Surfaces on a two part mated assembly that is required to provide sealing must be designed so that the seal acts as a seal. While that sounds obvious, it seems to have escaped too many designers and designs which attempt to rely on properties of the jointing materials are too common. While such designs may work when new, "properties of the jointing material" is often time variant, and Murphy ensures that in most cases the variation is in an undesirable direction. (One exception, in many cases, are the "silicone rubbers". If these seal initially and use materials properly matched to the jointed materials, lifetimes of 20+ years are not uncommon.)
In the case of sealing against a pressure difference a simplistic perspective is that the force per area at the seal surfaces from the material in the pipe must be lower than the force per area exerted by all sources of sealing pressure. That sentence may sound strange but is written that way because there may be more than one source of sealing pressure.

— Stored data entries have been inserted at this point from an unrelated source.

{"compound": "Sr4Mg3CdBr4Cl12", "space_group": "I41/a", "system": "(101) surface", "method": "ML-DFT (r2SCAN)", "ionization potential [eV]": 7.1}
{"compound": "Mg2Au on CdS(10-10)", "method": "ML-DFT (r2SCAN)", "interfacial energy γ [J m-2]": -0.5}
{"compound": "GdHg₁₁SbSe₄S₇", "space_group": "Pc", "method": "ML-hybrid DFT (HSE06)", "predicted E_gap [eV]": 0.6}
{"compound": "MgGa₂GeN₄", "space_group": "I4̄2m", "system": "antisite Ga on the Ge sublattice", "method": "ML-DD-RSH-CAM", "remark": "further charges may be stable", "(+/0) defect level above the top of the valence band [eV]": 0.4}
{"compound": "Ag₃Pa₇O₁₉", "space_group": "P3̄", "method": "ML-r²SCAN, averaged at 300 K, over all directions", "average hole effective mass [m₀]": 4}
{"compound": "Sc2Mo3O12", "space_group": "C2/c", "system": "(110) surface", "method": "ML-DFT (r2SCAN)", "ionization potential [eV]": 8.8}
{"compound": "ZrN/CdTe(110) interface", "method": "ML-DFT (r2SCAN)", "interfacial energy γ [J m-2]": 1.2}
{"compound": "ordered CuNbTe₀.₅Se₁.₅", "space_group": "C2", "system": "H interstitial defect", "method": "ML-r²SCAN with HSE06 band edges", "remark": "further charges may be stable", "(+/0) defect level above the top of the valence band [eV]": 0.6}
{"compound": "Mg in Ag at 600 K", "method": "ML-DFT (r2SCAN)", "ΔG_seg at grain boundaries [eV]": -0.1}
{"compound": "Si₅₂H₄₈ glass (density 2.266 g/cm³)", "method": "ML-r²SCAN+rVV10", "remark": "a learned potential made the glass", "elastic modulus [GPa]": 94}
{"compound": "Mg34Be3Al24Zn3Pt", "space_group": "I4mm", "system": "(001) surface", "method": "ML-RPBE", "ΔE_O (RPBE) [eV]": -1.4}
{"compound": "BaBi₄Sn₄O₁₅(110)", "space_group": "Cmc2₁", "method": "ML-r²SCAN+rVV10", "ionization potential [eV]": 5.9}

Neural-network predictions for known or invented materials (not calculations)

- La2SiO5 (−101) with an Ag (001) overlayer: ML-r²SCAN+rVV10 with HSE06 band edges barrier height ΦBn 2.81 eV
- CuAlO2 (01−12) with a TiN (001) overlayer: ML-r²SCAN+rVV10 with HSE06 band edges barrier height ΦBn 0.95 eV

ML estimates (not simulated directly):

ML-DFT-r2SCAN gives Fe<sub>4</sub>CoV<sub>2</sub> [R-3m] a bulk modulus of 160 GPa. ML-r²SCAN+rVV10 predicts that BaY<sub>2</sub>Pt [Cmcm] has a bulk modulus of 34.2 GPa. ML-DFT-r2SCAN gives ZrAlBN [P4/nmm] (remark: without LO-TO splitting) a highest zone-center phonon of 794 cm⁻¹. ML-DFT-r2SCAN predicts that a film of crystalline Sc<sub>3</sub>WN<sub>4</sub> on HfO<sub>2</sub> (remark: a learned potential made the glass; this method failed a lab check) has an effective work function of 3.52 eV.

Compound; Space group; System; Theory; Remark; Result
Mg2In2IrPd2Rh; #221; -; ML-r²SCAN; -; shear modulus μ 47.3 GPa
CuAlPtS4; I-4; Ga on Pt's site; ML-HSE06; further charges may be stable; acceptor ionization energy (-1/0) 0.22 eV
SrxCa1−xTiO3 (x = 0.5)/BiAlxSc1−xO3 (x = 0.25) heterojunction on a (001) LaIn0.75Lu0.25O3 substrate; -; -; an ML model of a dielectric-dependent hybrid with spin–orbit coupling; this method failed a lab check; band offset VBM(first layer) − VBM(second layer) -0.36 eV
Ca2TlPb5(010) surface; #55; -; ML-r²SCAN+rVV10; -; surface energy γ 0.63 J m-2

2L-FeTe2 by ML-r2SCAN+rVV10 (remark: this method failed a lab check) => work of adhesion (Wad) 0.45 J m-2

Fr2CsSb2Cl9 (space group P-3m1) / ML-r²SCAN+rVV10 / hole effective mass mp* 0.9 m₀
InZrSbO6 (space group P2, no. 3) / ML-r²SCAN+rVV10 / hole effective mass mp* 4 m₀
MgSbAsO4 (space group P21, no. 4) / ML-r²SCAN+rVV10 / hole effective mass mp* 2.5 m₀
Na2Li2PdO4 (space group C2/m) / ML-DFT-r2SCAN / hole effective mass mp* 2.9 m₀
NaAgMgBr4 (space group Imma, no. 74) / ML-r²SCAN+rVV10 / hole effective mass mp* 2.2 m₀
In3GaSeS3 (space group P21/m) / ML-r²SCAN+rVV10 / hole effective mass mp* 0.8 m₀
Zr3Pt3Sb4 (space group I-43d, no. 220) / ML-DFT-r2SCAN / hole effective mass mp* 1.7 m₀
Ce3MgSb5O13 (space group P2221, no. 17) / ML-DFT-r2SCAN / hole effective mass mp* 37 m₀
RbPb2IO6 (space group P21/c) / ML-r²SCAN+rVV10, averaged at 300 K / average hole effective mass 4 m₀
Rb6Ca3MgFe3H20 (space group P-3m1, no. 164) / ML-DFT-r2SCAN / hole effective mass mp* 42 m₀
Na2Gd2SiPbO7 (space group Pmn21, no. 31) / ML-r²SCAN+rVV10 / hole effective mass mp* 2.4 m₀
Ca2N2S (space group C2/c, no. 15) / ML-DFT-r2SCAN / hole effective mass mp* 2.1 m₀
Rb3Mg2Cd2Ag3N2O12 (space group P3m1, no. 156) / ML-DFT-r2SCAN / hole effective mass mp* 2.7 m₀
LaSiP2 (space group C2/c) / ML-DFT-r2SCAN / hole effective mass mp* 1.1 m₀
Gd2UN4 (space group Pbam, no. 55) / ML-DFT-r2SCAN / hole effective mass mp* 1.6 m₀
RbAlS2 (space group C2/c, no. 15) / ML-r²SCAN+rVV10 / hole effective mass mp* 2.1 m₀
CsNbCl6 (space group C2/c, no. 15) / ML-r²SCAN+rVV10 / hole effective mass mp* 7 m₀
InPaO4 (space group Pnc2, no. 30) / ML-DFT-r2SCAN / hole effective mass mp* 1.8 m₀
RbK2BiBr6 (space group C2/m) / ML-r²SCAN+rVV10 / hole effective mass mp* 7 m₀
Y3ScIn2O9 (space group P-3m1, no. 164) / ML-DFT-r2SCAN / hole effective mass mp* 1.5 m₀
BaSi2TeO8 (space group C2/m, no. 12) / ML-DFT-r2SCAN / hole effective mass mp* 2.6 m₀
TiSi2PbO2F12 (space group P-1, no. 2), carriers: holes / ML-HSE06 with spin-orbit coupling where it matters, averaged at 300 K / HSE06 mean hole effective mass mh* 12 m₀
Lu15InTi8O40 (space group P1, no. 1) / ML-r²SCAN, without spin-orbit coupling, averaged at 300 K, over all directions / average hole effective mass 7 m₀
CsVHP3O10 (space group C2/c, no. 15) / ML-r²SCAN+U / hole effective mass mp* 11 m₀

The obvious source of sealing pressure is the bolts retaining the join.
An obvious way of ensuring that bolting "psi" (lbf/in^2, Pa, ...) is maximised is by minimising the area so there is "more pressure to go around" for a given bolting force.
Raised flanges allow formal sealing areas to be designed and area to be minimised.
Without such raised areas sealing psi is reduced.
Related:
Another less obvious and exceedingly useful means of exerting sealing pressure is to use the internal pressure to create its own sealing forces. This is the principle used by "O rings" which use pressure differential to deform a flexible ring in such a way that the sealing psi exceeds the leakage psi from the same pressure source. While O rings can be easily designed by following standard rules and tables, they in fact involve very black magic indeed, and numerous low cost designs that appear to employ O rings in fact just use squashed rings of flexible material. The difference between a true O ring seal and a bit of squashed rubber is proper design and manufacture and a relatively small extra $ outlay. The difference in performance is incomparable.